Tuesday, March 24, 2009

In the BADGER-HERALD (University of Wisconsin), at:

http://badgerherald.com/oped/2009/03/24/students_can_help_fi.php



Anytime the issue of the Palestinian-Israeli conflict has been brought up in the company of my friends, fellow students and peers, I’ve always received the same general response: The violence needs to stop.


I’m the last person who would disagree with that sentiment. As a Palestinian from a small town called El-Bireh, I’ve personally encountered the consequences of the brutal occupation. Our family home in El-Bireh — the place where my father grew up, his father grew up and was home to many of my relatives — was leveled by an Israeli rocket in 2001. I’ve had countless relatives who’ve suffered as a result of the brutality of the Israeli occupation. I’m not a fan of violence.


The Israeli invasion of Gaza was particularly brutal. Recent estimates have placed the Gazan death toll at 1,400, with nearly 6,000 casualties. Dr. Issam Younis, director of the Al-Mazen Centre for Human Rights, told the BBC that he estimates that 85 percent of those killed were non-combatants. In addition, the BBC reported 4,000 Gazan homes were destroyed and 400,000 Gazans were left without running water. The international community condemned Israel for its vicious assault on Gaza, with one notable exception: the United States of America.


Among the American people, however, a new rise of activism has taken place on the home front in response to Israeli incursion into Gaza and America’s refusal to stand against it.


In particular, universities throughout the country have faced increasing pressure to divest from corporations that profit from human rights violations and war crimes. In February, Hampshire College divested from several companies which profited from the illegal occupation of Palestinian land. After this victory, a coalition of student groups at NYU peacefully occupied the Kimmel Center, calling for the university to commit to socially responsible investment. The actions of the courageous demonstrators have served to build momentum around the desire to cut financial ties to human rights violations.
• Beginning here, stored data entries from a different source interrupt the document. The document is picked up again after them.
Relaxed structures: AlBAsSb

A uniaxial stress strained AlBAsSb along [001]. Positive strain is tensile. Indices refer to the conventional cell of the ordered crystal (Pmm2). On the tetragonal axes of the simpler crystal in which As and Sb aren't told apart, [001] is of the type <001>. The atoms and the rest of the lattice relaxed, so that the only stress is the imposed one.

AlBAsSb (Pmm2), relaxed in BEEF-vdW (VASP):
{"group": "Pmm2", "cell": {"a": 3.849, "b": 3.894, "c": 5.723}, "sites": [["Al", "1d", 0.5, 0.5, 0.479], ["As", "1c", 0.5, 0, 0.2171], ["B", "1a", 0, 0, 0.0146], ["Sb", "1b", 0, 0.5, 0.7893]]}

AlBAsSb (Pmm2), +1.5% uniaxial strain along [001], relaxed in r2SCAN (our DFT code):
{"group": "Pmm2", "cell": {"a": 3.792, "b": 3.84, "c": 5.75}, "sites": [["Al", "1d", 0.5, 0.5, 0.479], ["As", "1c", 0.5, 0, 0.2172], ["B", "1a", 0, 0, 0.0147], ["Sb", "1b", 0, 0.5, 0.7891]]}

AlBAsSb (Pmm2), +1.5% uniaxial strain along [001], relaxed in PBEsol (our DFT code):
{"group": "Pmm2", "cell": {"a": 3.756, "b": 3.821, "c": 5.746}, "sites": [["Al", "1d", 0.5, 0.5, 0.4783], ["As", "1c", 0.5, 0, 0.2146], ["B", "1a", 0, 0, 0.0155], ["Sb", "1b", 0, 0.5, 0.7916]]}

AlBAsSb (Pmm2), +1.5% uniaxial strain along [001], relaxed in BEEF-vdW (VASP):
{"group": "Pmm2", "cell": {"a": 3.833, "b": 3.879, "c": 5.807}, "sites": [["Al", "1d", 0.5, 0.5, 0.4791], ["As", "1c", 0.5, 0, 0.2168], ["B", "1a", 0, 0, 0.0147], ["Sb", "1b", 0, 0.5, 0.7894]]}

AlBAsSb (Pmm2), +3% uniaxial strain along [001], relaxed in r2SCAN (our DFT code):
{"group": "Pmm2", "cell": {"a": 3.777, "b": 3.825, "c": 5.835}, "sites": [["Al", "1d", 0.5, 0.5, 0.4792], ["As", "1c", 0.5, 0, 0.2167], ["B", "1a", 0, 0, 0.0148], ["Sb", "1b", 0, 0.5, 0.7893]]}

AlBAsSb (Pmm2), +3% uniaxial strain along [001], relaxed in PBEsol (our DFT code):
{"group": "Pmm2", "cell": {"a": 3.731, "b": 3.807, "c": 5.831}, "sites": [["Al", "1d", 0.5, 0.5, 0.4778], ["As", "1c", 0.5, 0, 0.2144], ["B", "1a", 0, 0, 0.0157], ["Sb", "1b", 0, 0.5, 0.7921]]}

AlBAsSb (Pmm2), +3% uniaxial strain along [001], relaxed in BEEF-vdW (VASP):
{"group": "Pmm2", "cell": {"a": 3.817, "b": 3.864, "c": 5.893}, "sites": [["Al", "1d", 0.5, 0.5, 0.4792], ["As", "1c", 0.5, 0, 0.2164], ["B", "1a", 0, 0, 0.0148], ["Sb", "1b", 0, 0.5, 0.7896]]}

AlBAsSb (Pmm2), +4.5% uniaxial strain along [001], relaxed in r2SCAN (our DFT code):
{"group": "Pmm2", "cell": {"a": 3.763, "b": 3.812, "c": 5.92}, "sites": [["Al", "1d", 0.5, 0.5, 0.4792], ["As", "1c", 0.5, 0, 0.2164], ["B", "1a", 0, 0, 0.0148], ["Sb", "1b", 0, 0.5, 0.7895]]}

AlBAsSb (Pmm2), +4.5% uniaxial strain along [001], relaxed in PBEsol (our DFT code):
{"group": "Pmm2", "cell": {"a": 3.668, "b": 3.803, "c": 5.916}, "sites": [["Al", "1d", 0.5, 0.5, 0.4748], ["As", "1c", 0.5, 0, 0.2144], ["B", "1a", 0, 0, 0.0166], ["Sb", "1b", 0, 0.5, 0.7943]]}

AlBAsSb (Pmm2), +4.5% uniaxial strain along [001], relaxed in BEEF-vdW (VASP):
{"group": "Pmm2", "cell": {"a": 3.802, "b": 3.851, "c": 5.979}, "sites": [["Al", "1d", 0.5, 0.5, 0.4792], ["As", "1c", 0.5, 0, 0.216], ["B", "1a", 0, 0, 0.0149], ["Sb", "1b", 0, 0.5, 0.7899]]}

AlBAsSb (Pmm2), +4.5% uniaxial strain along [001], other dimensions held, relaxed in r2SCAN (our DFT code):
{"group": "Pmm2", "cell": {"a": 3.808, "b": 3.855, "c": 5.92}, "sites": [["Al", "1d", 0.5, 0.5, 0.4794], ["As", "1c", 0.5, 0, 0.2171], ["B", "1a", 0, 0, 0.0143], ["Sb", "1b", 0, 0.5, 0.7892]]}

AlBAsSb (Pmm2), +4.5% uniaxial strain along [001], other dimensions held, relaxed in PBEsol (our DFT code):
{"group": "Pmm2", "cell": {"a": 3.774, "b": 3.839, "c": 5.916}, "sites": [["Al", "1d", 0.5, 0.5, 0.4784], ["As", "1c", 0.5, 0, 0.2145], ["B", "1a", 0, 0, 0.0153], ["Sb", "1b", 0, 0.5, 0.7918]]}

AlBAsSb (Pmm2), +4.5% uniaxial strain along [001], other dimensions held, relaxed in BEEF-vdW (VASP):
{"group": "Pmm2", "cell": {"a": 3.85, "b": 3.894, "c": 5.979}, "sites": [["Al", "1d", 0.5, 0.5, 0.4795], ["As", "1c", 0.5, 0, 0.2167], ["B", "1a", 0, 0, 0.0143], ["Sb", "1b", 0, 0.5, 0.7895]]}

Our wonderful university has a history of committing to socially responsible investment. University of Wisconsin investment policy 97-1 stipulates that the Board of Regents will seriously reconsider investments in companies that “violate, subvert or frustrate the enforcement of rules of domestic or international law intended to protect individuals and/or groups against deprivation of health, safety, basic freedoms or human rights.”
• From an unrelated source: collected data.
Relaxed structures: GaAs/Al0.25Ga0.75As0.8125P0.1875 on GaAs(001)

Each layer is strained to the substrate's lattice, and an alloy is one quasirandom cell.

A superlattice of the two layers (Al7As43Ga41P5), relaxed in r2SCAN:
96
Lattice="7.9917 0 0 0 7.9917 0 0 0 33.6977" pbc="T T T"
Ga 4.007 0.004 0.711
Ga 7.98 0.044 0.677
Ga 0 3.952 0.691
Ga 3.996 3.991 0.725
As 1.989 0.009 2.1
As 6.002 0.009 2.12
As 1.99 3.986 2.119
As 6.003 3.988 2.12
Ga 1.997 1.994 3.534
Ga 5.995 1.999 3.541
Ga 1.988 5.997 3.516
Ga 6.004 5.994 3.522
As 3.994 1.997 4.948
As 0.002 5.995 4.946
As 3.995 5.995 4.928
As 0.001 1.997 4.951
Ga 0 -0.001 6.362
Ga 0.001 3.997 6.361
Ga 3.995 4 6.354
Ga 3.995 7.988 6.356
As 1.999 3.998 7.772
As 5.992 3.998 7.772
As 1.999 7.99 7.772
As 5.992 7.99 7.772
Ga 1.998 1.998 9.184
Ga 5.993 1.997 9.185
Ga 1.998 5.994 9.186
Ga 5.994 5.995 9.187
As 0.001 1.997 10.601
As 3.994 1.997 10.599
As 0.001 5.996 10.601
As 3.995 5.995 10.599
Ga 3.992 0 12.015
Ga 0 3.997 12.013
Ga 3.996 3.996 12.009
Ga 0.004 7.991 12.02
As 2.001 3.997 13.424
As 5.99 3.997 13.424
As 2.002 7.99 13.444
As 5.991 7.991 13.424
Ga 1.999 2.009 14.849
Ga 5.993 1.997 14.835
Ga 5.989 5.995 14.841
Ga 2.003 5.983 14.855
As 4.004 2.006 16.259
As 7.985 2.007 16.256
As 4.004 5.985 16.277
As 7.983 5.985 16.256
Al 0.004 7.99 17.645
Ga 3.994 0.009 17.671
Ga 4.044 3.986 17.703
Al 7.947 3.997 17.679
As 1.986 0.013 19.082
As 6.006 0.007 19.06
As 1.989 3.985 19.055
P 6.005 3.985 19.059
Ga 5.995 5.946 20.411
Al 1.952 2.015 20.501
Ga 6.033 2.041 20.451
Ga 1.997 5.979 20.462
As 4.009 2.016 21.841
P 7.974 2.017 21.846
As 4.013 5.977 21.844
As 7.974 5.981 21.848
Ga 4.006 0.003 23.228
Al 7.979 0.047 23.191
Ga 7.946 3.955 23.239
Ga 4.045 3.993 23.276
As 1.989 0.007 24.62
As 6.002 0.005 24.623
As 1.993 3.99 24.621
P 6.001 3.989 24.622
Ga 2 2.007 26.04
Ga 5.991 2.043 25.991
Ga 5.997 5.946 25.982
Ga 1.993 5.985 26.032
As 4.012 2.015 27.429
As 7.974 2.015 27.428
As 4.013 5.976 27.43
As 7.972 5.976 27.425
Ga 4.01 0.005 28.824
Al 7.978 7.989 28.803
Ga 4.043 3.989 28.876
Al 7.947 3.997 28.858
As 1.987 0.012 30.213
As 6.005 0.006 30.237
As 1.99 3.985 30.231
P 6.004 3.987 30.237
Ga 6.038 2.042 31.629
Ga 5.994 5.947 31.589
Ga 1.999 5.996 31.612
Al 1.951 1.997 31.656
As 4.001 2.004 33.005
P 7.985 2.005 33.01
As 4.002 5.987 33.011
As 7.986 5.987 33.01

In that vein, the UW System Board of Regents became one of the first university administrative groups to divest from companies which did business with the apartheid regime in South Africa in 1978. In the late ’90s, the university also became one of the first to divest from companies that profited from the humanitarian crisis in Burma/Myanmar. Most recently, in 2006, the university also divested from companies which profited from the genocide in Darfur.


It’s not far-fetched to draw a connection to Palestine, especially when South African Archbishop Desmond Tutu did the work for us by describing the Israeli occupation of Palestine as “another apartheid.”
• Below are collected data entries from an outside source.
Relaxed surfaces of GeSiAs4B2O13 (P1)

Miller indices refer to the conventional cell with roughly a = 9.7 Å, b = 9.7 Å, c = 4.6 Å, alpha = 90.0°, beta = 90.0°, gamma = 66.1°. A slab's termination, or an adsorbate's site, needn't be the most stable one. Unless it was free, the lattice is the bulk crystal's, which may come from another functional.

A (1-10) slab (16 As, 8 B, 4 Ge, 52 O and 4 Si atoms), relaxed in r2SCAN with the first 18 atoms held:
84
Lattice="9.1432 0 0 -0.459 16.0445 0 0 0 24.6228" pbc="T T F"
O -0.023 14.096 10.395
O 4.549 14.096 10.395
O 1.082 0.873 10.646
O 5.654 0.873 10.646
Ge 3.922 15.71 10.723
Ge 8.494 15.71 10.723
O 3.229 15.729 12.311
O 7.801 15.729 12.311
O 3.09 4.678 13.802
O 7.662 4.678 13.802
Si 3.878 15.634 13.793
Si 8.45 15.634 13.793
O 0.992 0.656 13.867
O 5.564 0.656 13.867
As 0.149 5.342 14.067
As 4.72 5.342 14.067
O -0.161 14.114 14.063
O 4.41 14.114 14.063
O 6.961 8.189 8.214
O 4.023 8.44 8.238
O 0.706 8.637 8.296
O 2.608 10.502 8.726
As 4.462 13.261 8.828
As -0.197 13.365 8.77
O 8.782 6.32 8.876
Si 5.452 7.931 8.898
Si 8.471 7.934 8.89
O 7.266 12.788 8.913
O 5.323 6.307 9.046
B 1.977 11.704 8.956
O 2.732 12.836 8.993
As 1.955 1.147 9.116
As 6.547 1.087 9.116
As 2.404 8.829 9.137
O 0.624 11.803 9.113
O 7.351 15.921 9.401
O 2.805 16.033 9.402
O 0.966 4.055 9.504
O 5.221 11.776 9.498
B 6.596 11.75 9.519
O 2.848 2.604 9.645
B 2.328 3.871 9.643
O 7.54 2.448 9.705
O 5.607 3.803 9.775
O 3.14 4.968 9.774
B 6.956 3.645 9.999
O 7.287 10.725 10.083
As 0.125 5.411 10.318
As 4.8 5.279 10.377
O 5.554 8.622 10.387
O 8.275 8.368 10.473
O 7.676 4.662 10.566
As 6.971 9.366 11.18
As 1.675 8.992 14.175
B 6.905 3.644 14.303
B 2.335 3.653 14.32
O 2.868 2.423 14.537
O 7.454 2.419 14.526
O 5.561 3.836 14.542
O 3.003 7.849 14.54
O 0.994 3.866 14.589
O 7.199 8.008 14.594
O 2.508 10.435 14.775
O 0.503 11.71 14.913
B 1.871 11.622 15.028
O 2.802 15.926 14.985
O 7.376 15.928 14.986
As 1.973 1.061 15.281
As 6.552 1.067 15.277
O 5.031 11.748 15.252
O 7.157 12.748 15.299
B 6.389 11.633 15.407
O 2.554 12.742 15.417
As -0.277 13.191 15.566
As 4.229 13.3 15.641
O -0.143 5.968 15.738
O 0.744 8.679 15.664
O 6.963 10.419 15.683
O 4.452 5.886 15.768
Ge 8.492 7.643 15.802
As 6.194 8.829 15.844
Ge 3.536 7.338 16.152
O 7.362 8.181 17.059
O 3.197 7.875 17.647

A (1-10) slab (8 As, 4 B, 2 Ge, 26 O and 2 Si atoms), relaxed in r2SCAN with the first 15 atoms held:
42
Lattice="4.5716 0 0 -0.459 16.0445 0 0 0 23.0347" pbc="T T F"
O 2.94 10.633 9.164
O 1.044 12.042 9.153
O 2.782 15.962 9.407
O 3.316 8.094 9.621
O 2.957 2.518 9.702
O 1.044 3.907 9.657
B 2.406 3.766 9.808
As 2.039 9.289 9.912
O 3.142 4.881 10.079
As 0.264 5.405 10.239
O -0.023 14.096 10.395
O 1.082 0.873 10.646
Ge 3.922 15.71 10.723
O 3.229 15.729 12.311
Si 3.878 15.634 13.793
O 3.73 7.883 6.938
Si -0.198 7.813 8.382
O 1.022 8.896 8.539
O 3.144 12.899 8.457
O 0.386 6.309 8.747
As 0.204 13.551 8.691
B 2.39 11.86 8.93
As 1.981 1.136 9.12
O 0.975 0.675 13.896
As 0.115 5.244 13.894
O 2.988 4.727 14.001
O -0.137 14.125 14.091
As 1.782 9.277 14.216
B 2.266 3.624 14.377
O 3.029 8.037 14.366
O 0.898 3.756 14.493
O 2.853 2.423 14.629
O 2.777 10.567 14.946
O 2.787 15.902 14.981
O 0.872 11.945 15.139
As 1.965 1.033 15.314
B 2.224 11.77 15.304
O 0.214 6.142 15.428
O 0.873 8.877 15.701
As 0.048 13.425 15.713
Ge 4.084 7.735 15.798
O 2.976 12.764 15.865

A growing coalition of student organizations on this campus are calling for our Board of Regents to uphold and enforce investment policy 97-1 and divest from specific companies that profit from human rights violations in the Palestinian territories. Among the most egregious of these investments is in Caterpillar, a company that manufactures the bulldozers responsible for the destruction of nearly 12,000 Palestinian homes in the West Bank, homes that are replaced with Israeli settlements. Other companies that the university invests in, such as Boeing, Lockheed Martin, Northrop-Grumman and Raytheon, are particularly culpable since they manufacture weapons that allow the Israeli army and security services to cause substantial suffering to the Palestinian people.


During the next week, Justice for Palestine, Student Progressive Dane and a coalition of other student organizations are analyzing the occupation of Palestine in a series titled “Eyes on Palestine.” This series, which starts Tuesday, March 24 and runs through Friday, March 27, will take place at 7 p.m. every night in Humanities 2650. Each night, a different perspective will be taken on the occupation of Palestine, including two student panels that will offer a present-day and long-term look at a potential peace process and two films that will analyze the conflict through the eyes of Palestinians, Israelis, Americans and the international community. We invite the entire campus community to participate in this fantastic series of events.


But this week only serves as the beginning of a long struggle to fight for peace and justice for the people of Palestine.


The first thing we can all do is wash our hands of the occupation by demanding our university commits to divesting from companies which profit from it. The next thing we can do is demand that our government does the same. I’ve always believed that small victories lead to great changes, and that you must, as Mahatma Gandhi once said, “Be the change you want to see in the world.”